Sure, if you ignore that humans click on one page and the problematic scrapers (not the normal search engine volume, but the level we see nowadays where misconfigured crawlers go insane on your site) are requesting many thousands to millions of times more pages per minute. So they'll need many many times the compute to continue hammering your site whereas a normal user can muster to load that one page from the search results that they were interested in

[removed] 3 days ago
[deleted]
lxgr 4 days ago

> This isn’t perfect of course, we can debate the accessibility tradeoffs and weaknesses, but conceptually the idea makes some sense.

It was arguably never a great idea to begin with, and stopped making sense entirely with the advent of generative AI.

zoobab 3 days ago

Time to switch to stagit. Unfortunately it does not generate static pages for a git repo except "master". I am sure someone will modify to support branches.

heap_perms 3 days ago

> I host this blog on a single core 128MB VPS

No wonder the site is being hugged to death. 128MB is not a lot. Maybe it's worth to upgrade if you post to hacker news. Just a thought.

  • bawolff 3 days ago

    It doesnt take much to host a static website. Its all the dynamic stuff/frameworks/db/etc that bogs everything down.

    • tambourine_man 3 days ago

      Still, 128MB is not enough to even run Debian let alone Apache/NGINX. I’m on my phone, but it doesn’t seem like the author is using Cloudflare or another CDN. I’d like to know what they are doing.

      • ronsor 3 days ago

        128MB is more than enough to run Debian and serve a static site. I had no issue with doing it a decade ago and it still works fine.

        How much memory do you think it actually takes to accept a TLS connection and copy files from disk to a socket?

  • Aachen 3 days ago

    Moving bytes around doesn't take RAM but CPU. Notice how switches don't advertise how many gigabytes of RAM they have, but can push a few gigabits of content around between all 24 ports at once without even going expensive

    Also, the HN homepage is pretty tame so long as you don't run WordPress. You don't get more than a few requests per second, so multiply that with the page size (images etc.) and you probably get a few megabits as bandwidth, no problem even for a Raspberry Pi 1 if the sdcard can read fast enough or the files are mapped to RAM by the kernel

  • [removed] 3 days ago
    [deleted]
trostaft 3 days ago

I actually really liked seeing the mascot. Brought a sense of whimsy to the Internet that I've missed for a long time.

ksymph 4 days ago

Reading the original release post for Anubis [0], it seems like it operates mainly on the assumption that AI scrapers have limited support for JS, particularly modern features. At its core it's security through obscurity; I suspect that as usage of Anubis grows, more scrapers will deliberately implement the features needed to bypass it.

That doesn't necessarily mean it's useless, but it also isn't really meant to block scrapers in the way TFA expects it to.

▶ **Problem to work on**
According to the forum thread, for which branch of a git repo does stagit generate static pages?

▶ **Information shown**
Simulation summary

Measurements on NiSi (Pnma) find a volume of 12.09 Å³/atom (diffraction). NiSi (P6₃/mmc) was studied in r2SCAN meta-GGA, where its cell volume per atom equals 12.5 Å^3/atom. Within r2SCAN meta-GGA, KBaLaWO6 (F-43m) is found to have a cell volume per atom of 15.9 Å^3/atom. Within optPBE-vdW, In5N3P2 (R-3m) is found to have a cell volume per atom of 16.4 Å^3/atom. Hf₂InO (R3m) was studied in DFT (PBEsol), where its cell volume per atom equals 16.4 Å^3/atom. ordered ZnSnP₁.₅As₀.₅ (C2) was studied in r2SCAN meta-GGA, where its cell volume per atom equals 23.2 Å^3/atom. Within DFT (PBEsol), ordered Al₀.₂₅In₀.₇₅P₀.₂₅As₀.₂₅Sb₀.₅ (Cm) is found to have a cell volume per atom of 29.1 Å^3/atom. Within r2SCAN meta-GGA, PdAl₂Se₄ (I-42m) is found to have a cell volume per atom of 23.9 Å^3/atom. As measured, ZnIn2Se4 (I-4) has a volume of 26.60 Å³/atom (diffraction). ZnIn2Se4 (R3m) was studied in vdW-DF-cx, where its cell volume per atom equals 26.3 Å^3/atom. K2CuBi (Cmcm) was studied in r2SCAN50+SOC, where its cell volume per atom equals 34.0 Å^3/atom. SrN3I (P21/m) was studied in PET-MAD-S 1.6+D3(BJ) (machine-learned potential), where its cell volume per atom equals 20.2 Å^3/atom. ZrTi3Si4 (Cm) (-1% uniaxial strain along [100]) was studied in DFT (PBEsol), where its cell volume per atom equals 15.2 Å^3/atom. Within DFT (PBEsol), PbSn (R-3m) is found to have a cell volume per atom of 38.1 Å^3/atom.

- TiTa₂Ir [Ama2, orthorhombic]: DFT-r2SCAN (remark: metallic, and in good metals electrons carry most of the heat) B/G 2.14, longitudinal speed of sound 5.00 km/s, shear wave velocity 2.68 km/s, average acoustic velocity 3.00 km/s, Debye temperature θD 351 K, theoretical minimum κL 0.89 W m-1 K-1
- SrCePuN₃ [P2₁/m, monoclinic]: DFT-r2SCAN E_hull 83 meV per atom, atomisation energy per atom 5.27 eV/atom, mass per unit volume 8.42 g/cm^3, formation energy per atom including spin-orbit coupling -1.394 eV/atom
- ScMg₂Zr [P4/mmm, tetragonal]: DFT-r2SCAN Sc local moment -0.08 Bohr magnetons, Zr local moment 0.23 Bohr magnetons
- Sr2ZrPt7Ge3 [I-4m2]: DFT-r2SCAN optical dielectric constant (real part, 633 nm) 0.34, dielectric loss factor ε″ at 633 nm wavelength 25
- SmPdHg [P-62m]: DFT-r2SCAN plasma energy ħω_p 3.38 eV, vF,rms 3.76 ×10⁵ m/s, ρ0 × λ 17.6 ×10⁻¹⁶ Ω m², smallest principal plasma frequency 2.82 eV, ħω_p (max) 4.29 eV, best-axis ρλ 11.8 ×10⁻¹⁶ Ω m²
- CsCaYBr₆ [P3̄1c, trigonal]: r2SCAN+rVV10 electron mass m* in the basal (ab) plane 6.7 mₑ, electron m* (∥ c) 14 mₑ
- Ca4S3Cl2 [C2/m]: r2SCAN+rVV10 density of states effective mass for electrons 0.87 mₑ, electron effective density of states (Nc) at 300 K 2e+19 per cm³, energy separation to the next conduction band 0.93 eV, effective mass (holes) 1.6 mₑ, density of states effective mass of holes 2.5 mₑ, hole effective density of states (Nv) at 300 K 1e+20 per cm³
- Cs₄Hg₂PbSn [Amm2, orthorhombic]: DFT-HSE06 theoretical energy gap 0.74 eV
- YAg2F5 [Pnma]: DFT-r2SCAN cell volume per atom 13.8 Å³/atom
- Ba₂ScHfS₆ [Fm3̄m, cubic]: r2SCAN+rVV10 average Bader charge of Ba 1.57 e, average Bader charge of Sc 1.86 e, average Bader charge of Hf 2.26 e, average Bader charge of S -1.21 e
- Mg11Rh2 [I-43m]: DFT-r2SCAN theoretical energy gap 0.00 eV
- BaAu₂Ge₂ [I4/mmm, tetragonal]: DFT-r2SCAN shortest Au–Ge bond length 2.63 angstrom, shortest Ba–Ge bond length 3.55 angstrom
- MnV3S8 [P63mc]: DFT-r2SCAN cell volume per atom 18.2 Å³/atom
- Co [Im-3m]: DFT-r2SCAN Co–Co nearest-neighbor distance 2.42 angstrom
- Y₂RuPd [Fm3̄m, cubic]: DFT-r2SCAN reflectance at 450 nm 40 %, reflectance at 550 nm 50 %, reflectance at 633 nm 58 %, reflectance at 650 nm 60 %
- Ca2Sb [I4/mmm]: r2SCAN+rVV10 E_hull 0.0 meV per atom, atomisation energy per atom 3.47 eV/atom, mass per unit volume 3.58 g/cm^3, formation energy per atom including spin-orbit coupling -1.065 eV/atom; vs expt.: Ca2Sb (I4mm): density = 3.65 g/cm³ (single crystal)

Simulation summary

crystal; space group; system; method; remark; result
orthorhombic zinc germanium nitride; Pna21; oxygen incorporated on the nitrogen sublattice, site 4a at 0.1 0.14 0.39; HSE06; -; "trap level Et − Ev (+1/0) 3.22 eV; trap depth Ec − Et (+1/0) 0.03 eV"
CdAg2SiSe2S2; C2; cadmium vacancy defect; DD-RSH-CAM; further charges may be stable; "trap level Et − Ev (+2/0) 0.22 eV; trap depth Ec − Et (+2/0) 1.93 eV; trap level Et − Ev (0/−2) 0.82 eV; trap depth Ec − Et (0/−2) 1.34 eV"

First-principles data

| Compound | Symmetry | System | Method | Result | experiment |
|---|---|---|---|---|---|
| TaWMo2S8 | P3m1, #156 | +1% equibiaxial strain in (0001) | r2SCAN+D3(BJ) | volume 19 Å³/atom | - |
| RbPtO6I | P312, #149 | at the lattice parameters of KPtO6I | r2SCAN | mean distance to the nearest neighbour 2.009 Å; mean distance from the Rb site to its 6 nearest neighbours 2.733 Å | - |
| Ba4CaTe5 | I4/mmm | - | HLE16 | mean electronic relative permittivity 4.793; long-wavelength refractive index (mean over directions) 2.189 | - |
| CaNb2O6 | C2/m, #12 | -1% equibiaxial strain in (001) | BEEF-vdW | volume 14 Å³/atom | unstrained CaNb2O6 (Pbcn): volume 12.41 Å³/atom (diffraction) |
Computed values

Compound & Symmetry & System & Functional & Calculated bandgap energy [eV] \\
\hline
ordered FeCoSi0.75Ge0.25 & Pm & - & PBEsol & 0.0 \\
Ca4 F5 H3 & Pm & - & DD-RSH-CAM & 7.7 \\
Ca3ZrPd4 & P4/mmm & (110) surface, 9.6 Å film & HISS & 0.0 \\
Mg2Cd2S3Te & P3m1 & (11-20) surface, 4.2 Å film & sX-LDA & 3.1 \\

CsRbAuSb (space group P2$_{1}$/m, No. 11) by r2SCAN+rVV10 -> 1D u$_{rms}$(Cs) at 298 K 0.195 angstrom, 1D u$_{rms}$(Rb) at 298 K 0.180 angstrom, 1D u$_{rms}$(Au) at 298 K 0.173 angstrom, 1D u$_{rms}$(Sb) at 298 K 0.167 angstrom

Crystal  Symmetry  Case  Theory  Total magnetic moment per atom [μB/atom]  observed
(010)-oriented HFeSe₂ surface  Pnnm, no. 58  5.9 Å thick film  LDA  0.48  -
Fe3Ni2  C2/m  -  LDA  1.81  Fe0.6Ni0.4 (alloy, Fm-3m): saturation moment per atom = 1.673 μB (5 K, SQUID magnetometry)
Fe₄Co₂NiPd  Pmma, no. 51  -  optB88-vdW  1.79  -
Fe2Co  -  (001) film, about 12 Å thick ({110} on the underlying cubic axes), with Ru for the outermost Fe  PBEsol  1.52  -
(100)-oriented DyFe₂Ge₂ surface  I4/mmm, no. 139  4.0 Å thick film  PBE  1.67  -
(112̄0)-oriented CoCu surface  P6̄m2, no. 187  6.1 Å thick film  PBEsol  0.87  -
VMoO₅  P4/n, no. 85  -  r²SCAN+rVV10  0.14  -
FeCoSi2  P21  -  r²SCAN  0.27  -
compound & symmetry & system & theory & result \\
\hline
Al2NP & P3m1 & +1.2% uniaxial strain along [1-100] & PBE & energy relative to the unstrained structure 0.983 meV/atom; σ (uniaxial, tension positive) 1.825 GPa \\
Al$_{2}$Co$_{3}$Ir$_{3}$ & P$\bar{6}$m2 & - & PBEsol & a-axis length 5.337 Å; c-axis lattice parameter 4.107 Å; ρ$_{calc}$ 13.24 g/cm3; average nearest-neighbour interatomic distance 2.563 Å \\
AuK$_{5}$As$_{2}$ & P6$_{3}$/mmc & (10$\bar{1}$0) biaxial strain, ε = +0.8% & PBEsol & average electron effective mass 0.23 mₑ \\
δ′-niobium nitride & - & (0001) plane strained biaxially by +1.6%, remaining dimensions unchanged & PBE & softest optical mode frequency at q = 0 (negative if unstable) 152.1 cm⁻¹ \\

Formula & Case & Theory & Remark & Result \\
\hline
Si(111) with one F on each top Si atom & etch step (*Si)3Si• + C2F6(g) → (*Si)3SiF + CF3(CF2)(g) (the dangling bond taking F from C2F6), 1.15 nm^2 surface supercell & HSE06-D3(BJ)//r²SCAN+rVV10 with a ωB97M-V cluster correction & not checked against measurements & initial-state adsorption energy E_ads (negative values indicate binding) -0.20 eV; overall reaction energy, separated reactants to separated products -0.32 eV; reaction energy from the separated reactants to the adsorbed products, before desorption -0.47 eV; desorption energy of the volatile product 0.14 eV \\
trimethylsilylated α-cristobalite SiO2(101) with 2.4 OSiMe3 and 2.4 OH per nm² & etch step (*O)Si(CH3)3 + H2O(g) → (*O)Si(CH3)2(OH) + CH4(g) (H2O replacing CH3), 1.63 nm^2 surface supercell & RPBE//r²SCAN+rVV10 & not checked against measurements & initial-state adsorption energy E_ads (negative values indicate binding) -0.17 eV; overall reaction energy, separated reactants to separated products -1.53 eV; reaction energy from the separated reactants to the adsorbed products, before desorption -1.03 eV \\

Simulation summary

Formula	Space group	Case	Method	Remark	Result
Pca2_1 Hf0.5Zr0.5O2 (100) slab in vacuum (5 cation layers)	-	polar axis c, Hf and Zr in alternate planes, bare	r²SCAN+rVV10	not checked against measurements	average bond length d_avg in cation layer 1 counted from the face on the positive side of the polarization 2.050 Å; average bond length d_avg in cation layer 2 counted from the face on the positive side of the polarization 2.108 Å; average bond length d_avg in cation layer 3 counted from the face on the positive side of the polarization 2.120 Å; average bond length d_avg in cation layer 4 counted from the face on the positive side of the polarization 2.110 Å; average bond length d_avg in cation layer 5 counted from the face on the positive side of the polarization 2.048 Å
orthorhombic Pca2₁ Hf0.5Zr0.5O2	-	(111) film at -1% biaxial strain, one quasi-random Hf16Zr16O64 cell, uniform polarization reversal through the tetragonal structure	r²SCAN+rVV10	-	saddle-point volume per cation site 33.32 Å3; calculated E_gap (at the transition state) 4.91 eV
Pca2_1 ZrO2 (011) slab in vacuum (8 cation layers)	-	polar axis c, with 1 × (O²⁻ added on the positive face and O²⁻ taken off on the negative face) per 38 Å² cell	r²SCAN+rVV10	not checked against measurements; includes the effect of the field from its faces' net charge; it may have no barrier to the lower form; only metastable	half the slab's total excess 2D stress along the 5.27 Å lattice vector (tensile positive) -1.73 N/m; excess in-plane normal force per unit width per face perpendicular to the 5.27 Å cell edge (positive in tension) 5.58 N/m; absolute excess shear stress per surface along the 5.27 Å lattice vector 0.05 N/m
β-ZrF4(100) with one additional formula unit of ZrF4	-	reaction Zr* + 4 F* + TMEDA(g) → ZrF4(TMEDA)(g) (TMEDA = tetramethylethylenediamine) at the added Zr atom (originally bonded to 6 F), 1.54 nm² cell	HSE06-D3(BJ)//r²SCAN+rVV10	not checked against measurements	overall reaction energy per removed atom -0.20 eV
β-Ga2O3	-	C atom occupying an O lattice site next to a Ti atom occupying a Ga lattice site, charge +1, at a 3-fold site of O and a 6-fold site of Ga, Cs symmetry, atom: the defect's C, with 1 O, 2 Ga and 1 Ti as neighbours	PBEsol at r²SCAN's lattice	-	highest local vibrational mode (LVM) frequency with only this atom allowed to move 722 cm⁻¹
dissociation step *Mo(C2H5)F3 → *MoF3 + *C2H5 on the (110) facet of Mo	-	-	rev-vdW-DF2	-	stretched Mo-C bond length in the TS geometry (bond breaking) 2.38 Å; magnitude of the TS imaginary frequency with the slab atoms held fixed 93 cm⁻¹; net QTAIM charge on the adsorbate in the transition state -1.16 e; zero-point energy correction to the forward activation energy -0.04 eV
wurtzite-type GaN with boron substituted on 16.7% of the cation sites	-	(0001) film at +3% biaxial strain, one quasi-random Ga40B8N48 cell, uniform polarization reversal through the layered hexagonal structure	GGA-PBEsol	the same calculation in r2SCAN+rVV10 missed its lab check; real films switch at far lower fields	intrinsic coercive field for forward switching, from the steepest slope of the energy path 35.0 MV/cm; backward intrinsic coercive field (maximum-slope estimate from the switching path) 35.2 MV/cm
WC	P-6m2, No. 187	freestanding 0.83-nm-diameter nanowire oriented along the [10-10] direction, 26 atoms per repeat, as W13C13	r²SCAN	-	bond deficit of the ideal cut normalised to the bulk bond count (r_cut = 2.64 Å) 27 %; ratio of undercoordinated to total atoms Nuc/N_tot for the ideal bulk truncation 69 %
the gas-phase reaction Al(N(CH3)2)2(hfac) → AlH(N(CH3)2)(hfac) + CH3NCH2	-	hfac: hexafluoroacetylacetonate	RPBE//PBE0-D3(BJ)	not checked against measurements	molar enthalpy of reaction at 298 K 120.2 kJ mol⁻¹
zinc-blende Ge0.5Si0.5	-	Nb atom occupying a Si lattice site	HSE	a charge may not be stable	most positive stable charge state 1 e
gas-phase reaction Ge2H6 + NH3 → GeH3(NH2) + GeH4	-	-	ωB97M(2)//PBE0-D3(BJ)	not checked against measurements	reaction enthalpy change, ΔH_rxn (298 K) 31.8 kJ mol⁻¹
SiH2I2/TiSi(210) adsorption system (Si-terminated surface, crystal axes chosen so that b < c < a)	-	-	detailed balance with unit sticking on RPBE//rev-vdW-DF2	the same calculation in rev-vdW-DF2 missed its lab check on binding energies; some starts fell apart, so it may be short-lived	base-10 logarithm of the desorption rate constant in s⁻¹ at 200 °C 9.4; base-10 logarithm of the desorption rate constant in s⁻¹ at 300 °C 10.7; base-10 logarithm of the desorption rate constant in s⁻¹ at 400 °C 11.6
a-InGaZnO (In:Ga:Zn = 3:1:2)	-	In atom (bonded to 6 O at 2.05 to 2.39 Å), defect-free, quenched sample 3	HSE06 on r²SCAN geometries	such values missed their lab check, which had only other elements; a learned potential made the glass	¹¹⁵In NMR quadrupolar coupling parameter C_Q -293 MHz
4H-SiC	-	Ga atom occupying a Si lattice site next to a C vacancy defect, on the hexagonal site of Si and the quasi-cubic site of C, net spin 1 μB at charge 0 and 0 μB at charge -1, in a metastable form at charge 0	HSE	-	mass-weighted atomic displacement between the relaxed 0 and -1 charge states 2.14 amu^½ Å; maximum atomic displacement between charge states 0 and -1 0.17 Å
a free-standing (0001) film of 10 cation layers cut from wurtzite (P63mc) GaN	-	bare	r²SCAN+rVV10	not checked against measurements; unsure, as the film's gap is nearly or fully closed in r2SCAN+rVV10; rough	ΔE(S→T) 0.7 eV
NiSi	Pnma, No. 62	W atom occupying a Ni lattice site, rich limits set by the pure elements or spontaneous vacancies, ignoring other compounds	PBEsol on r²SCAN geometries	not checked against measurements	heat of solution of bulk tungsten at the Ni-rich limit 2.14 eV; heat of solution of bulk tungsten at the Si-rich limit 0.96 eV
reactant complex of the gas-phase reaction CH3C(O)OH + Si(OH)(OSiH3)3 → H2O + Si(OSiH3)3(OC(O)(CH3))	-	singlet; second reactant: a molecular model of a lone silanol; surface modeled: silica	PW6B95-D3(BJ)//ωB97X-D3(BJ)	not checked against measurements	enthalpy at 298 K with respect to the infinitely separated reactants -43.8 kJ mol⁻¹
bare Co(0001) substrate	-	ordered monolayer of the thiol C12H23F3S (R-SH → RS* + ½ H2, R = 12,12,12-trifluorododecyl)	r²SCAN+rVV10 on rev-vdW-DF2 geometries	not checked against measurements; a small difference, which magnifies errors	incremental reaction energy per added molecule (3.17 → 3.81 nm⁻², negative if exothermic) -1.7 eV; incremental reaction energy per added molecule (3.81 → 4.76 nm⁻², negative if exothermic) -3.0 eV
the gas-phase reaction SiBr3I → SiBr3 + I	-	-	ωB97M-V//PBE0-D3(BJ)	-	molar enthalpy of reaction at 298 K 279.7 kJ mol⁻¹
bare Ru(0001) substrate	-	ordered monolayer of the phosphonic acid C12H24F3O3P (R-PO(OH)2 → RPO3H* + ½ H2, R = 12,12,12-trifluorododecyl)	BEEF-vdW on rev-vdW-DF2 geometries	this kind of calculation missed its lab check	most stable coverage by energy per molecule (among 3.17, 3.97 and 4.54) 3.17 molecules/nm²
adsorbate-free Ir(111)	-	Zn atom (in CH3Zn; bonded to C, and to 3 Ir of the surface) of reacted ZnMe2 (split into CH3Zn (on Ir) and CH3 (on Ir)), coverage 0.98 per nm²	r²SCAN ΔSCF on r²SCAN+rVV10 geometries	not checked against measurements; other products may be lower	core-level Zn 2p3/2 binding-energy shift (relative to Zn bonded to 2 C in gaseous ZnMe2, after adding the adsorbate-free surface's work function) -2.38 eV; initial-state part of the Zn 2p3/2 shift (relative to Zn bonded to 2 C in gaseous ZnMe2, after adding the adsorbate-free surface's work function) 0.78 eV; final-state (screening) part of the Zn 2p3/2 shift (relative to Zn bonded to 2 C in gaseous ZnMe2, after adding the adsorbate-free surface's work function) -3.16 eV
InGaZnO4 (amorphous, quench rate = 3 K/ps)	-	Zn atom (bonded to 4 O and 1 H; to 4 O without the defect; 1.87 Å from the defect) at interstitial H (charge -1; as H on metal; nearest metals Ga at 1.7 Å, Zn at 1.9 Å, Ga at 2.4 Å, Ga at 2.6 Å and Ga at 3.2 Å)	LAK on r²SCAN geometries	such values missed their lab check; a learned potential made the glass; usually not the lowest form at this charge	⁶⁷Zn quadrupolar coupling constant C_Q 10.1 MHz
reaction Al(CH3)3* → Al(CH3)2* + CH3* on Al/Ni-terminated NiAl(110) precovered with 7.5 Cl per nm²	-	0.94 nm² cell	harmonic transition-state theory on RPBE//rev-vdW-DF2	-	log10 of the reactive sticking coefficient at 300 °C, neglecting site blocking by the layer -21.2
pseudomorphic Os on monolayer h-BN	-	-	r²SCAN+rVV10	this method missed its lab check on wetting	formation energy per atom of monolayer 1 relative to the unstrained bulk metal (negative = wetting) 2.63 eV; formation energy per atom of monolayer 2 relative to the unstrained bulk metal 0.57 eV; formation energy per atom of monolayer 3 relative to the unstrained bulk metal 0.97 eV; change in surface free energy from the first ML at 0 K, with the metal chemical potential set to the bulk metal 7.78 J/m^2; cohesive energy per atom of the first monolayer on the substrate, including film–substrate bonding, vs. free atoms (positive = bound) 5.94 eV
an O vacancy in a stack of monoclinic HfO2(010) between TiN(001) electrodes with 3.7 more O per nm²	-	4.3 Å from the electrode's outer plane at interface 1, in the monoclinic HfO2, at a site bonded to 4 Hf, 9.4×10¹³ per cm²	HSE	one site in one model; includes a wider rearrangement of the stack; not checked against measurements	formation energy with EF at the electrode Fermi level, relative to O2 molecules 5.44 eV; energy to scavenge this O into the electrode by exchange with an inner N, which moves towards or into the interface (ΔE < 0 favourable) 6.46 eV; O scavenging energy, site to pre-existing electrode N vacancy (negative if favorable) 1.63 eV; segregation energy of this site's O to the nearer interface (negative = segregation favored) 3.28 eV
atomic F adsorbed on Si(111), with one OH on each top Si atom	-	coverage 0.87 per nm²	HSE06-D3//r²SCAN+rVV10	not checked against measurements; an idealized termination; a bond of the surface opens	adsorption energy (negative if bound) -3.53 eV; energy of adsorption from half an isolated F2 molecule -2.75 eV
c-In2O3	-	In vacancy defect, in its lowest form at each charge	HSE	not checked against measurements	P_min (q = -3, EF at VBM), lowest principal value of the elastic dipole tensor Pij (P > 0 for expansion) 8.5 eV; P2 (principal elastic dipole components ordered P1 ≤ P2 ≤ P3, positive = expansive), q = -3, EF = E_VBM 8.5 eV; largest principal value of the elastic dipole tensor in charge state -3 with the Fermi level at the VBM (positive for lattice expansion) 14.5 eV
Rh deposition on a Rh(211) substrate by thermal ALD with sequential CpRh(η2-C2H4)2 and O3 exposures	-	doses: 10 Pa for 2 s then 100 Pa for 10 s, with 5 s purges	a mean-field microkinetic model on r²SCAN+rVV10//rev-vdW-DF2 (worse than guessing on published processes)	this model missed its lab check; every site acts as a step edge in the model; the precursor already loosens a ligand as it lands; the model has no sink for the precursor's carbon, so any that stays limits growth; saturation is unsure, as dense layers rebuild the surface; the slab's lower magnetic state isn't used; near this end, the cycles swing, perhaps falsely, and their mean is taken	minimum temperature of the ALD window, scanned from 50 to 400 °C 175 °C
an isolated pair of neutral He and Li atoms	-	lowest electronic state found, relative to the separate atoms	scalar-relativistic LDA	not checked against measurements	energy relative to the separated atoms at R = 0.25 Å 136.7 eV; energy relative to the separated atoms at R = 0.3 Å 100.6 eV; energy relative to the separated atoms at R = 0.35 Å 76.34 eV; energy relative to the separated atoms at R = 0.4 Å 58.93 eV; energy relative to the separated atoms at R = 0.45 Å 45.89 eV; energy relative to the separated atoms at R = 0.5 Å 35.89 eV
Ti(NH2)F(ads) → Ti(NH)F(ads) + H(ads) on TiN(100) with mixed N/Ti termination	-	-	rev-vdW-DF2	the barrier may be too low, as DFT didn't follow the whole path	stretched N-H bond length in the TS geometry (bond breaking) 1.44 Å; magnitude of the TS imaginary frequency with the slab atoms held fixed 1221 cm⁻¹; net QTAIM charge on the adsorbate in the transition state -0.29 e; zero-point energy correction to the forward activation energy -0.15 eV
antipolar orthorhombic HfO2 (Pbca) with 3.12 cat.% Y, 3.12 cat.% Sc and charge-compensating oxygen vacancies (1.56% of O sites)	-	stress-free, one quasi-random Hf30YScO63 cell	r²SCAN	not checked against measurements	min(apc, bpc, cpc) 5.018 Å; intermediate edge length of the pseudocubic cell 5.084 Å; largest pseudocubic lattice parameter 5.234 Å
Si-doped monoclinic HfO2 (P21/c) with 6.25% of cation sites substituted	-	clamped to the polar phase's (111) plane at 0% biaxial strain, in its own lowest orientation, one quasi-random Hf30Si2O64 cell	GGA-PBEsol	not checked against measurements; the monoclinic phase is strongly distorted	total energy relative to the ferroelectric orthorhombic (Pca2_1) film 3.3 meV per formula unit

▶ **Solution below**
Only "master".